Rory Gallagher's father, Danny, was employed by the Irish Electricity Supply Board (ESB), who were constructing Cathaleen's Fall hydroelectric power station on the River Erne above Ballyshannon. Danny Gallagher played the accordion and sang with the Inishowen Céilí Band in County Donegal.

His mother, Monica, sang and acted with the Abbey Players in Ballyshannon. The main theatre of the Abbey Arts Centre in Ballyshannon, where she used to perform, was renamed the Rory Gallagher Theatre in 2005.

In 1949, the family moved to Derry City, where Gallagher's younger brother Dónal was born later that year. Dónal would act as Gallagher's manager throughout most of his career.

In 1956, Gallagher, his mother, and his brother moved to Cork, where Gallagher attended North Monastery School.

Gallagher displayed musical aptitude at an early age. He taught himself how to play the ukulele, and received a guitar from his parents at age nine. He began performing at minor functions and won a cash prize in a talent contest when he was twelve that he used to buy a new guitar. Three years later, in 1963, he purchased a 1961 Fender Stratocaster for £100. This guitar became his primary instrument and was most associated with him during his career.

Gallagher was initially attracted to skiffle after hearing Lonnie Donegan on the radio. Donegan frequently covered blues and folk performers from the United States. He relied entirely on radio programmes and television. Occasionally, the BBC would play some blues numbers, and he slowly found some songbooks for guitar, where he found the names of the actual composers of blues pieces.

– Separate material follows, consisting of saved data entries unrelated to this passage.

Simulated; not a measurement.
{"formula": "RaHf(AsO4)2", "space_group": "C2/m", "property": "refractive index and optical absorption", "method": {"name": "r²SCAN by independent particles, moved to HSE06's gap, without excitons, local fields, phonons or spin–orbit coupling", "program": "dft", "known_error": "In our tests on 54 crystals with direct gaps over 1.2 eV, it missed the refractive index measured below the gap by 3% on average, while Abbe numbers were about a quarter too high, and absorption near the edge was often only half the measured."}, "notes": ["The onsets share the error of HSE06's gap. In our tests on 19 crystals other than halides to which it gave over 6 eV, HSE06 missed the measured gap, mostly an edge of absorption, by 0.65 eV on average, and was usually too narrow.", "The remaining notes are on the crystal's structure and ground state.", "Nearly all the compounds of Ra from which the hull is built are copies of like elements' compounds, so a missing competing phase is likelier than usual.", "The gap in r²SCAN is typically 20 to 30% too narrow, by our tests."], "structure": {"cell": {"a": 8.72, "b": 5.567, "c": 8.158, "beta": 93.85}, "sites": [["Ra", "2a", 0, 0, 0], ["Hf", "2c", 0, 0, 0.5], ["As", "4i", 0.368, 0, 0.7114], ["O", "4i", 0.2295, 0, 0.5588], ["O", "4i", 0.3117, 0, 0.9018], ["O", "8j", 0.0216, 0.2528, 0.3141]], "relaxed_in": "r²SCAN", "starting_structure": "a guess, made by putting other elements into another crystal's structure, with its cell estimated from like compounds, by learned potentials and a fit to DFT's volumes"}, "values": {"refractive_index_at_long_wavelengths": 1.72, "electronic_permittivity": 2.96, "refractive_index_at_589_nm": 1.74, "refractive_index_at_589_nm_by_polarisation": {"along b": 1.72, "at 11° from a": 1.74, "at 15° from c": 1.76}, "birefringence_at_long_wavelengths": 0.039, "birefringence_at_589_nm": 0.04, "abbe_number": 53, "onset_of_direct_absorption_at_1_per_μm_eV": 6.4, "onset_above_band_gap_eV": 0.36, "onset_of_direct_absorption_at_10_per_μm_eV": 7.04, "direct_absorption_at_589_nm_per_μm": 0, "efficiency_of_an_ideal_solar_cell_0.5_μm_thick_by_direct_absorption_percent": 0.0}, "ground_state": {"method": "r²SCAN", "program": "dft", "energy_above_hull_meV_per_atom": 0, "magnetic_order": "none"}, "notes_on_the_results": {"notes": ["Every transition is moved up by 1.18 eV, which makes the least direct gap 6.07 eV, as in HSE06. The band gap in HSE06 is 6.03 eV, and without phonons nothing is absorbed between the two.", "The transition across r²SCAN's least direct gap, at Γ, is weak: its Kane energy 2|p|²/m is 0.40 eV, as a mean over polarisations. The first transition at that point whose mean Kane energy is 1 eV or more lies 0.71 eV higher.", "Direct absorption that is under 1 per μm, but can still matter in a thick piece, begins at the least direct gap of 6.07 eV.", "Some polarisation reaches 1 per μm at 6.26 eV, and at 6.79 eV all of them do, a spread of 0.53 eV. The first polarisation lies along b and the last at 10° from c, 90° apart.", "Up to 13 eV, the mean ε₂, smoothed by 0.1 eV, has peaks of 3.6 at 8.1 eV, 3.2 at 9.4 eV and 3.2 at 11.1 eV."]}, "run_times": {"this_property": ["HSE06 single point with band energies (12 atoms, 30 k-points, bands at 6 k-points): 13 s on 16 vCPUs (Intel Xeon).", "r²SCAN single point with independent-particle optics, 2 runs (12 atoms, 96 k-points): 44 s (1 k-point for the optics, 35 empty bands) and 8.6 min (51 empty bands, k·p interpolation between the k-points) on 4 vCPUs (Intel Xeon).", "Together these used 41 vCPU-minutes."]}}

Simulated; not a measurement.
{"formula": "HfZrW4", "space_group": "F-43m", "property": "orbital make-up of the electronic states", "method": {"name": "r²SCAN, with Löwdin's projections of the states", "program": "our DFT code", "known_error": "In our tests on 61 crystals, our DFT code and VASP agreed within 0.05 eV on a centre and 1 point on a share nine times in ten, but another choice of orbitals often changes a share by 10 to 60% of itself, and typically moves a centre by 0.1 eV, or by 0.3 for an early metal's d and 0.7 for a metal's p."}, "notes": ["Our DFT code projects the states on free atoms' orbitals, made orthogonal by Löwdin's method, and our own script averages over energy, so counts and shares are approximate.", "A shell's centre is the mean energy of the middle 80% of its filled states, over all its element's atoms, and its marks are the means around their 10% and 90% points. Its count includes its share of the bonds, so a formally empty shell has one too.", "Energies are from the Fermi level, and states are counted down to −17 eV. A shell may have gaps between its marks, so its centre is a mean and needn't be a level. Weight in a distant band can pull a mark far out, and the centre too.", "Densities of states are of both spins, and are converged to about 5%, except beside narrow peaks and in dips. Those at the Fermi level are averaged over about 0.1 eV, so beside a steep edge they take in its tail.", "The rest of the states lies in shells that aren't named, such as most elements' outer s, or in no orbital, as between the atoms. Most metals' empty p shells aren't projected on, so their neighbours' counts and shares take in part of that weight.", "These states are calculated without spin–orbit coupling, which would split Hf 5d and W 5d."], "values": {"filled_shells": {"Hf 5d": {"electrons_per_atom": 2.9, "centre_eV": -1.77, "lower_mark_eV": -4.2, "upper_mark_eV": -0.5}, "Zr 4d": {"electrons_per_atom": 3.0, "centre_eV": -1.74, "lower_mark_eV": -4.3, "upper_mark_eV": -0.6}, "W 5d": {"electrons_per_atom": 5.0, "centre_eV": -2.36, "lower_mark_eV": -4.4, "upper_mark_eV": -0.9}}, "states_at_the_fermi_level_per_eV_per_atom": 0.37, "mean_states_per_eV_per_atom_in_ranges_from_the_fermi_level": {"−1.5 to 0 eV": 1.15, "−0.3 to 0 eV": 0.45, "0 to 0.3 eV": 0.36, "0 to 1.5 eV": 0.7}, "shares_at_the_fermi_level_percent": {"W 5d": 60, "Zr 4d": 13, "Hf 5d": 13, "the rest": 14}, "states_at_the_fermi_level_per_eV_per_atom_of_its_element": {"Hf 5d": 0.29, "Zr 4d": 0.3, "W 5d": 0.34}}, "structure": {"cell": {"a": 7.609}, "sites": [["Hf", "4a", 0, 0, 0], ["Zr", "4c", 0.25, 0.25, 0.25], ["W", "16e", 0.625, 0.625, 0.625]], "relaxed_in": "r²SCAN", "starting_structure": "a calculated one from the Materials Project"}, "ground_state": {"method": "r²SCAN", "program": "our DFT code", "energy_above_hull_meV_per_atom": 0, "magnetic_order": "none"}, "notes_on_the_results": {"notes": ["Within 1.5 eV of the Fermi level the density of states, per eV and atom and averaged over about 0.1 eV, is highest (1.78) at −1.25 eV. It stays above half of that from −2.68 to −0.58 eV, which reaches beyond those 1.5 eV. Within 1.5 eV of the Fermi level it is lowest (0.35) at +0.15 eV."]}, "run_times": {"this_property": ["Our DFT code, r²SCAN single point with density of states (6 atoms, 8×8×8 k-mesh, 15×15×15 k-mesh for the density of states): 31 s on 4 vCPUs (AMD EPYC)."]}}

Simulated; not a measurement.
{"formula": "LaCuSn", "space_group": "P6_3/mmc", "property": "plasma frequency and Fermi velocity", "method": {"name": "r²SCAN", "program": "The DFT code and BoltzTraP2 26.3.1", "known_error": "In our tests on 28 metals, its plasma frequencies missed the measured ones by 13% in the median and were mostly too high, most of all in the magnets Fe and FeSn, at 1.7 and 2.6 times the measured."}, "notes": ["BoltzTraP2 interpolated the bands from 135 irreducible k-points. The sums over the Fermi surface are at 300 K, without spin–orbit coupling. The plasma frequency is Drude's, unscreened. All electrons are taken to have one mean free path λ, which isn't calculated. Correlations that make electrons heavier are left out."], "caution": "The crystal's structure or ground state is in some doubt; see the notes after the results.", "values": {"plasma_frequency_eV": 2.02, "rms_fermi_velocity_1e5_m_per_s": 4.89, "resistivity_times_mean_free_path_1e-16_ohm_m2": 63.8, "lowest_plasma_frequency_eV": 1.29, "highest_plasma_frequency_eV": 2.3, "resistivity_times_mean_free_path_along_best_axis_1e-16_ohm_m2": 50.3, "resistivity_times_mean_free_path_along_worst_axis_1e-16_ohm_m2": 139}, "structure": {"cell": {"a": 4.559, "c": 8.391}, "sites": [["La", "2a", 0, 0, 0], ["Cu", "2c", "1/3", "2/3", 0.25], ["Sn", "2d", "1/3", "2/3", 0.75]], "relaxed_in": "r²SCAN", "starting_structure": "a calculated one from the Materials Project"}, "ground_state": {"method": "r²SCAN", "program": "dft", "energy_above_hull_meV_per_atom": 0, "magnetic_order": "none"}, "notes_on_the_results": {"notes": ["The plasma frequency is 2.30 eV in the ab plane and 1.29 along c, with a root mean square of 2.02.", "The resistivity times λ is 50.3 × 10⁻¹⁶ Ω m² in the ab plane and 139 along c, with a harmonic mean of 63.8.", "The remaining notes are on the crystal's structure and ground state.", "Learned potentials relaxed some other structures of this formula and put them higher, and DFT didn't calculate them, so one may still be lower."]}, "run_times": {"this_property": ["r²SCAN single point with band energies, 2 runs (6 atoms, 405 k-points): 6 s (bands at 56 k-points) and 9 s (bands at 135 k-points) on 4 vCPUs (AMD EPYC).", "r²SCAN single point with band energies (6 atoms, 405 k-points, bands at 320 k-points): 13 s on 16 vCPUs (AMD EPYC).", "BoltzTraP2, band interpolation and Boltzmann transport, 2 runs (6 atoms, 6 bands): 4 s (56 irreducible k-points) and 5 s (135 irreducible k-points) on 4 vCPUs (Intel Xeon).", "Together these used 5.1 vCPU-minutes."]}}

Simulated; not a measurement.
{"formula": "AgSCl5", "space_group": "Imma", "property": "orbital make-up of the electronic states", "method": {"name": "r²SCAN+rVV10, with Löwdin's projections of the states", "program": "our DFT code", "known_error": "In our tests on 61 crystals, our DFT code and VASP agreed within 0.05 eV on a centre and 1 point on a share nine times in ten, but another choice of orbitals often changes a share by 10 to 60% of itself, and typically moves a centre by 0.1 eV, or by 0.3 for an early metal's d and 0.7 for a metal's p."}, "notes": ["Our DFT code projects the states on free atoms' orbitals, made orthogonal by Löwdin's method, and our own script averages over energy, so counts and shares are approximate.", "A shell's centre is the mean energy of the middle 80% of its filled states, over all its element's atoms, and its marks are the means around their 10% and 90% points. Its count includes its share of the bonds, so a formally empty shell has one too.", "Energies are from the valence-band top, and states are counted down to −12 eV, or −17 for S 3p and Cl 3p. A shell may have gaps between its marks, so its centre is a mean and needn't be a level. Weight in a distant band can pull a mark far out, and the centre too.", "The shares of the highest filled and the lowest empty state are means over any states that are degenerate with them. Those within 0.3 eV can differ, since a flatter band nearby can outweigh that state.", "The rest of the states lies in shells that aren't named, such as most elements' outer s, or in no orbital, as between the atoms. Most metals' empty p shells aren't projected on, so their neighbours' counts and shares take in part of that weight.", "The remaining notes are on the crystal's structure and ground state.", "r²SCAN+rVV10 puts Cu's and Ag's filled d levels too high, so such a compound's gap is typically 1 to 2 eV too narrow, and can close."], "values": {"filled_shells": {"Ag 4d": {"electrons_per_atom": 9.8, "centre_eV": -2.21, "lower_mark_eV": -3.7, "upper_mark_eV": -0.6}, "S 3p": {"electrons_per_atom": 3.2, "centre_eV": null, "lower_mark_eV": null, "upper_mark_eV": -2.2}, "Cl 3p": {"electrons_per_atom": 5.2, "centre_eV": -3.04, "lower_mark_eV": -6.2, "upper_mark_eV": -1.1}}, "shares_within_0.3_eV_of_the_valence_band_top_percent": {"Cl 3p": 49, "Ag 4d": 41, "S 3p": 5, "the rest": 5}, "shares_within_0.3_eV_of_the_conduction_band_bottom_percent": {"Cl 3p": 44, "S 3p": 41, "Ag 4d": 3, "the rest": 12}, "shares_of_the_highest_filled_state_percent": {"Cl 3p": 55, "Ag 4d": 40, "S 3p": 2, "the rest": 3}, "shares_of_the_lowest_empty_state_percent": {"S 3p": 45, "Cl 3p": 44, "the rest": 11}}, "structure": {"cell": {"a": 6.949, "b": 8.384, "c": 13.168}, "sites": [["Ag", "4c", 0.25, 0.25, 0.25], ["S", "4e", 0, 0.25, 0.6472], ["Cl", "4e", 0, 0.25, 0.1093], ["Cl", "8h", 0, 0.0296, 0.3371], ["Cl", "8i", 0.2279, 0.25, 0.552]], "relaxed_in": "r²SCAN+rVV10", "starting_structure": "a calculated one from the Alexandria database"}, "ground_state": {"method": "r²SCAN+rVV10", "program": "our DFT code", "energy_above_hull_meV_per_atom": 89, "magnetic_order": "none"}, "notes_on_the_results": {"notes": ["Part of S 3p lies far down, among the s bands, which pull its lower mark down to −12.1 eV, and can pull its centre too, which comes out at −6.62 eV, so neither is given as a value.", "The remaining notes are on the crystal's structure and ground state.", "Another structure of this formula, one built by analogy with a form of AuSCl₅, in space group P2_1/c, lies 23 meV per atom below the crystal."]}, "run_times": {"this_property": ["Our DFT code, r²SCAN+rVV10 single point with density of states (14 atoms, 4×4×4 k-mesh, 9×9×9 k-mesh for the density of states): 35 s on 16 vCPUs (Intel Xeon)."]}}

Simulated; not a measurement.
{"formula": "MgInGa2", "space_group": "Cmcm", "property": "relaxed structure and formation energy", "method": {"name": "r²SCAN", "program": "dft", "known_error": "On alloys and other crystals with few anions or none in our tests, it missed measured formation enthalpies by 0.05 eV per atom and volumes by 1.5% on average. Its competing phases and elements may have used any of our builds. Put on one zero, their energies agreed within 0.13 meV per atom in nine of ten, but about one magnetic run in fifty ended in another state."}, "notes": ["A learned potential took the relaxation's first steps, and DFT finished it. No distortion of lower symmetry was looked for, except any that an order of spins or orbitals brings, so the crystal may be unstable against one.", "The hull is built from a list of measured and predicted phases of these elements, in the same method. Most of those were relaxed by a learned potential and then loosely by DFT, which in a few left the potential's cell as it was.", "The states at the Fermi level are averaged over about 0.1 eV.", "The formation energy is relative to hcp Mg, tetragonal In and α-Ga.", "Our list of phases has no other structure of this formula, so none was compared."], "values": {"formation_energy_eV_per_atom": -0.014, "energy_above_hull_meV_per_atom": 102, "cohesive_energy_eV_per_atom": 2.46, "band_gap_eV": 0.0, "states_at_fermi_level_per_eV_per_atom": 0.36, "unenhanced_sommerfeld_coefficient_mJ_per_K2_per_mol_of_atoms": 0.86, "density_g_per_cm3": 5.5, "volume_Å3_per_atom": 21.02, "magnetic_order": "none", "dimensions_of_bonding": 3, "is_polar": false, "nearest_neighbours_Å": {"Ga–Ga": 2.63, "Mg–Ga": 2.82, "In–Ga": 2.95}, "neighbours": {"Mg": "6 Ga (2 at 2.82 and 4 at 2.92 Å) and 3 In (2 at 3.31 and 1 at 3.52 Å)", "In": "8 Ga (4 at 2.95 and 4 at 3.13 Å) and 3 Mg (2 at 3.31 and 1 at 3.52 Å)", "Ga": "2 Ga at 2.63 and 2.64 Å, 3 Mg (1 at 2.82 and 2 at 2.92 Å) and 4 In (2 at 2.95 and 2 at 3.13 Å)"}, "shortest_distances_of_other_pairs_Å": {"In–In": 3.59, "Mg–Mg": 3.94}, "lowest_mixture_of_other_formulas": [{"formula": "Mg2Ga5", "space_group": "I4/mmm", "share_of_atoms": 0.583, "formation_energy_eV_per_atom": -0.137, "structure_is_from": "the Materials Project"}, {"formula": "MgInGa", "space_group": "F-43m", "share_of_atoms": 0.25, "formation_energy_eV_per_atom": -0.144, "structure_is_from": "Alexandria"}, {"formula": "In", "share_of_atoms": 0.167}], "energy_above_that_mixture_meV_per_atom": 102}, "structure": {"cell": {"a": 4.15, "b": 12.204, "c": 6.641}, "sites": [["Mg", "4c", 0, 0.2333, 0.25], ["In", "4c", 0, 0.9445, 0.25], ["Ga", "8f", 0, 0.3958, 0.5523]], "relaxed_in": "r²SCAN", "before_relaxation": {"source": "a calculated one from the Alexandria database", "space_group": "Cmcm", "cell": {"a": 4.319, "b": 12.07, "c": 6.71}, "sites": [["Mg", "4c", 0, 0.2281, 0.25], ["In", "4c", 0, 0.9386, 0.25], ["Ga", "8f", 0, 0.3939, 0.5515]]}}, "notes_on_the_results": {"notes": ["No moments survive from a start with parallel spins."]}, "run_times": {"relaxation_and_ground_state": ["The learned potential PET-MAD, first guess at the structure, which DFT may not use (8 atoms): 14 s on 4 vCPUs (AMD EPYC).", "r²SCAN single point, 4 runs (8 atoms): from 8 s (192 k-points, light settings) to 26 s (540 k-points) on 4 vCPUs (Intel Xeon), summing to 62 s.", "r²SCAN relaxation, 2 runs (8 atoms): 7 s (216 k-points, 5 steps) and 18 s (540 k-points, 6 steps) on 16 vCPUs.", "r²SCAN single point with band energies (8 atoms, 300 k-points, bands at 220 k-points): 13 s on 16 vCPUs (Intel Xeon).", "Together these used 15 vCPU-minutes."]}}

While still in school, playing songs by Buddy Holly and Eddie Cochran, he discovered his greatest influence in Muddy Waters. He began experimenting with folk, blues, and rock music. Unable to find or afford record albums, Gallagher stayed up late to hear Radio Luxembourg and AFN where the radio brought him his only exposure to the actual songwriters and musicians whose music moved him most.
Gallagher playing mandolin. He owned a Martin Mandolin, which he fitted with an Ibanez pick-up.

Influences he discovered, and cited as he progressed, included Woody Guthrie, Big Bill Broonzy, and Lead Belly. Singing and later using a brace for his harmonica, Gallagher taught himself to play slide guitar. Further, throughout the next few years of his musical development, Gallagher began learning to play alto saxophone, bass, mandolin, banjo, and the Coral electric sitar with varying degrees of proficiency. By his mid-teens, he began experimenting heavily with different blues styles.

Gallagher began playing after school with Irish showbands, while still a young teenager. In 1963, he joined one named Fontana, a sextet playing the popular hit songs of the day.[28] The band toured Ireland and Great Britain, earning the money for the payments that were due on his Stratocaster guitar. Gallagher began to influence the band's repertoire, beginning its transition from mainstream pop music, skirting along some of Chuck Berry's songs and by 1965, he had successfully moulded Fontana into "The Impact", with a change in their line-up into an R&B group that played gigs in Ireland and Spain until disbanding in London. Gallagher left with the bassist Oliver Tobin and drummer Johnny Campbell to perform as a trio in Hamburg, Germany. In 1966, Gallagher returned to Ireland and, experimenting with other musicians in Cork, decided to form his own band.